Paterson, NJ was the gem in the crown of the American Industrial Revolution; a city of unmistakable value, not only for its industrial production, innovative design and inspiring pioneers, but for its unyielding strength, surviving numerous floods, fire, a tornado, and the crime and poverty that plague its people today. Paterson has always been rich, not in terms of monetary value, but in the spectrum of cultures reflected by its ever-diverse and growing population.
Though the last names have changed and the factories have since closed, the shadow of Paterson’s past can still be seen today in the remnants of the silk mills and dye houses, the grand architecture that lines its Downtown and Eastside sections; it can still be heard in the echoes of the majestic Great Falls and the crowded streets that have developed around it. Paterson has always been home to a working class of many different cultures and creeds, as can be seen in the hundreds of houses of worship that grace the city, and perhaps thousands of ethnically inspired eateries that stretch across Paterson’s 14 zip codes.

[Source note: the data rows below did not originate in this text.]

orthorhombic MgMnVB$_{2}$O$_{6}$ (Pnn2) was studied in r2SCAN, where its shear modulus equals 68 GPa and its Young's modulus (Y) equals 177 GPa.

orthorhombic PdPS (Pbcn) was studied in r²SCAN+rVV10, where its shear modulus equals 33 GPa and its Young's modulus (Y) equals 85 GPa.

Within r²SCAN+rVV10, rhombohedral Pb$_{4}$TeF$_{6}$ (R-3m) is found to have a shear modulus of 23 GPa and a Young's modulus (Y) of 62 GPa.

cubic Bi$_{4}$Cu$_{3}$La$_{3}$ (I-43d) was studied in r2SCAN, where its shear modulus equals 44 GPa and its Young's modulus (Y) equals 109 GPa.

Within r2SCAN, orthorhombic HfZnN$_{2}$ (Pna2$_{1}$) is found to have a shear modulus of 51 GPa and a Young's modulus (Y) of 137 GPa.

monoclinic Ta$_{2}$SmLaO$_{8}$ (C2) was studied in r2SCAN, where its shear modulus equals 66 GPa and its Young's modulus (Y) equals 171 GPa.

hexagonal Al$_{3}$ThC$_{3}$ (P6$_{3}$/mmc) was studied in r2SCAN, where its shear modulus equals 132 GPa and its Young's modulus (Y) equals 314 GPa.

Within r²SCAN+U, monoclinic Ta$_{4}$Cu$_{2}$O$_{11}$ (C2/c) (no spin) is found to have a shear modulus of 61.3 GPa and a Young's modulus (Y) of 167 GPa.

orthorhombic HgNa$_{2}$Cl$_{4}$ (Cmmm) was studied in r²SCAN+rVV10, where its shear modulus equals 11 GPa and its Young's modulus (Y) equals 29 GPa.

trigonal TiGa$_{2}$SrN$_{4}$ (P3$_{1}$21) was studied in r2SCAN, where its shear modulus equals 81 GPa and its Young's modulus (Y) equals 207 GPa.

V5B2S2 (Cmce) was studied in PBEsol, where its shear modulus equals 136 GPa and its Young's modulus (Y) equals 338 GPa.

trigonal Ir$_{2}$PtCs$_{2}$Te$_{6}$ (P-31m) was studied in r²SCAN+rVV10, where its shear modulus equals 22 GPa and its Young's modulus (Y) equals 55 GPa.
DFT results

SevenNet-l3i5 (machine-learned potential) predicts that CsRbPdCl4 (Pmmm, #47) has a bulk elastic modulus of 10 GPa. PET-MAD-S 1.6 (machine-learned potential) gives NaBiSeTe (R3m, #160) a bulk elastic modulus of 32 GPa. BEEF-vdW predicts that Mo2Ni (I4/mcm) has a bulk elastic modulus of 235 GPa. GGA-PBEsol gives MoSi5C6 (P3m1, #156) a bulk elastic modulus of 223 GPa. PET-MAD-S 1.6 (machine-learned potential) gives Zr3Ir2AgAl3 (P-62m, #189) a bulk elastic modulus of 141 GPa. r²SCAN gives Hg2Pd3 (C2/m) a bulk elastic modulus of 135 GPa. rVV10 gives CaZnAsI (R-3m, #166) a bulk elastic modulus of 30 GPa. r2SCAN+rVV10 gives Hf3SSeTe4 (P3m1, #156) a bulk elastic modulus of 30 GPa.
Calculated properties

Within DFT-PBEsol, Ni8N (space group Fm-3m) is found to have a c44 of 87.86 GPa, a largest atomic spin magnetic moment of 0.604 μ_B, a MAE per atom (> 0 for easy axis) of 0.000 meV per atom, a uniaxial magnetocrystalline anisotropy constant K_u (positive for easy axis) of 0.000 MJ/m³, an orbital magnetic moment μ_L of the most magnetic species of 0.021 μ_B and a Hill-averaged Poisson ratio of 0.353.
Within PET-OMat-S (machine-learned potential), Ca2MgPt4Ge3 (space group P-4m2) (-2% isotropic strain within the (110) plane) is found to have an E_strain of 1.781 meV per atom and an average in-plane stress (tensile positive) of -0.789 GPa.
Within DFT-r2SCAN, Sr4Ga2Ge2BiAs (space group Pm) (fixed Sr4Al2Ge2BiAs cell) is found to have a calculated electronic band gap of 0.0 eV.
Within DFT (LDA), MgPd3 (space group Pmmn) (external pressure of 12 GPa) is found to have a density of states within about 0.2 eV of the Fermi energy of 0.743 states/eV per atom.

K0.5Ag0.5TaO3/Sr0.5Pb0.5SnO3 heterojunction grown on Sr0.5Pb0.5SnO3(001)
functional: a dielectric-dependent hybrid with spin–orbit coupling
valence band discontinuity ΔE_v (positive if higher in the first layer): -0.326 eV
calculated bandgap of the first layer: 3.534 eV
calculated bandgap of the second layer: 3.290 eV

Si/Si0.65625Ge0.34375 heterojunction grown on Si0.75Ge0.25(001)
functional: HSE06 with spin–orbit coupling
conduction band discontinuity ΔE_c (positive if higher in the second layer): 0.271 eV
valence band discontinuity ΔE_v (positive if higher in the first layer): -0.236 eV
calculated bandgap of the first layer: 0.961 eV
calculated bandgap of the second layer: 0.996 eV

Simulation summary

1. CaCuAs (space group P6_3/mmc): rMS-RPBEl atomic volume 20.5 A^3/atom
2. BScN2 (space group P-3m1): rev-vdW-DF2 (remark: doubtful: the gap is so narrow that the bands may be inverted) orientationally averaged effective hole mass (harmonic average) 0.490 m_0
3. CsCrSO6 (space group P312), constrained to the CsMoSO6 lattice: HSE06 hybrid DFT highest spin moment of any atom 1.437 μ_B
4. C12H32N2Se9 (space group C2): rVV10 G_Hill 3.03 GPa, polycrystalline Young's modulus (Hill) 8.22 GPa, polycrystalline Poisson's ratio ν (Hill average) 0.358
Simulation summary

formula & space group & case & theory & remark & result & experiment \\
\hline
TaWRh$_{3}$Co$_{3}$ & P$\bar{4}$m2 & - & DFT (r2SCAN) & doubtful: it includes the strain energy of another functional's geometry & heat of formation -0.2 eV atom⁻¹ & - \\
GeTeSe$_{4}$ & Cmmm & - & DFT (PBEsol) & - & near-Fermi-level density of states (DOS, window half-width ≈ 0.2 eV) 0.625 states/eV per atom & - \\
Ba3SrTe4 & Pm-3m & - & DFT (r2SCAN) & - & theoretical bandgap 2.0 eV & - \\
Cu & Fm-3m & - & PW91 & - & average volume per atom 12 Å³ per atom & volume = 11.81 Å³/atom (diffraction) \\
NaNbO$_{3}$ (sodium metaniobate) & R3m & - & SCAN & doubtful: it includes the strain energy of another functional's geometry & energy difference ΔE with respect to the Pm$\bar{3}$m phase -10.83 meV atom⁻¹ & - \\
PtNi$_{3}$Si$_{4}$ & Pm & P = 2.5 GPa & PET-OMat-S (machine-learned potential) & - & average volume per atom 13 Å³ per atom & - \\
GaBAsSb & R3m & - & PET-OMat-S (machine-learned potential) & - & heat of formation 0.2 eV atom⁻¹ & - \\
Zr$_{2}$TaN$_{3}$ & P$\bar{3}$m1 & - & PET-OMat-S (machine-learned potential) & - & single-crystal elastic constant C44 164.6 GPa; ν$_{H}$ 0.312; longitudinal sound velocity v$_{l}$ (polycrystalline) 6.591 km s⁻¹; aggregate shear-wave velocity V$_{S}$ 3.448 km s⁻¹; elastic Debye temperature θ$_{D}$ 506.8 K & - \\
Ru7Pt3 & Amm2 & - & DFT (PBEsol) & - & average volume per atom 14 Å³ per atom & - \\
In$_{2}$NP & P3m1 & - & CHGNet 0.3.0 (machine-learned potential) & without LO-TO splitting & ω$_{max}$(Γ) 368 cm^-1 & - \\
face-centered cubic aluminium & - & - & PBE+D3(BJ) & - & average volume per atom 16 Å³ per atom & volume = 16.60 Å³/atom (diffraction) \\
MnP-type FeP & Pnma & +2% biaxial strain in the (001) plane & PET-OMat-S (machine-learned potential) & not the ground state & strain energy 10.49 meV atom⁻¹; ⟨σ$_{∥}$⟩ (tension positive) 7.096 GPa & - \\
BaZn$_{2}$PAs & P4mm & - & PET-MAD-S 1.6 (machine-learned potential) & - & average volume per atom 26 Å³ per atom & - \\
CsKO & F$\bar{4}$3m & (111)-plane biaxial strain: +1.6%, cell clamped out of plane & DFT (LDA) & - & wavenumber of the lowest-lying optical phonon at the Brillouin zone centre (negative if imaginary) 123.2 cm^-1; average high-frequency dielectric constant 4.008 & - \\
FeS3SeW & P3m1, no. 156 & pressurized to 1 GPa & rev-vdW-DF2 & - & near-Fermi-level density of states (DOS, window half-width ≈ 0.2 eV) 0.518 states/eV per atom; spin polarization around the Fermi energy -42.83 %; max. atomic spin moment m$_{s}$ 1.508 μB & - \\
w-aluminium nitride & - & - & HSEsol & - & theoretical bandgap 5.8 eV & band gap = 6.0 eV (wurtzite, 300 K) \\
Calculated properties

Compound  Space group  Case  Theory  Result  experimental value
Mo1 Se4 Ti1  Cmm2, orthorhombic  on the lattice of WMoSe4  HSE06  density of states within about 0.2 eV of the Fermi level 0.256 states/eV per atom  -
CaIrO3-type Ga2O3  -  -  HSE06  computed band gap 3.27 eV  Ga2O3 (β): band gap = 4.6 eV (bulk sample, REELS)
Bi1 Ni2 O8 Sb1  Imm2, orthorhombic  -  r²SCAN+rVV10  magnetic moment 0.17 μB/atom  -
ordered Hf0.5Zr0.5SiO4  Cm, monoclinic  -  SevenNet-0 (machine-learned potential)  formation energy -3.00 eV/atom  -
Al1 Co1 Mn1 Rh1  F-43m, cubic  -  HSE12s  density of states within about 0.2 eV of the Fermi level 0.417 states/eV per atom; spin polarisation near the Fermi level -20.55 %; largest spin moment on one atom 4.325 μB  -
Ca2 O4 Sn1  Pnma, orthorhombic  -  HSE06  computed band gap 4.09 eV  Ca2 O4 Sn1 (Pbam): band gap = 5.05 eV
Na3Mn2BiO6  C2  +0.75% biaxial strain in the (001) plane  PBEsol  largest spin moment on one atom 3.471 μB; energy relative to the unstrained cell 0.831 meV/atom; mean in-plane stress, positive in tension 1.711 GPa  -
Cr1 Ir6 Ta1  P4/mmm, tetragonal  -  SevenNet-l3i5 (machine-learned potential)  lowest optical phonon at the zone centre (negative if imaginary) 77.25 cm⁻¹  -
I2 Se1 Sr2  P-3m1, trigonal  -  r²SCAN+rVV10  formation energy -2.25 eV/atom  -
Al1 La4 O12 Y3  P-1, triclinic  +1.2% biaxial strain in the (100) plane  evGW@r²SCAN  computed smallest direct gap 7.957 eV  -
Pt2 S2 Se4 Ta1  P3m1, trigonal  +2% uniaxial strain along [11-20]  LDA  density of states within about 0.2 eV of the Fermi level 0.284 states/eV per atom  -
PuAs  Fm-3m  -  r2SCAN  magnetic moment 2.50 μB/atom  saturation moment per atom = 0.335 μB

While the last two centuries may have dulled its shine, its resilience betrays its flaws. Despite its current unfortunate reputation among the surrounding suburban towns, Paterson remains both unbreakable and unmoved from its place in American history, and Patersonians continue to defend their home with pride. The skyline of steeples and smokestacks not only frames its past, which honors its motto of “Hope and Labor” but the extended landscape surrounding the historical center is a testimony to Paterson’s influence. There would be no suburbs without this urban core.
Both nature and man played pivotal roles in Paterson’s founding and living legacy. This exhibit will not only honor both, but is intended to move us as a society to appreciate, cultivate and reform Paterson back to its former glory…with Hope & Labor.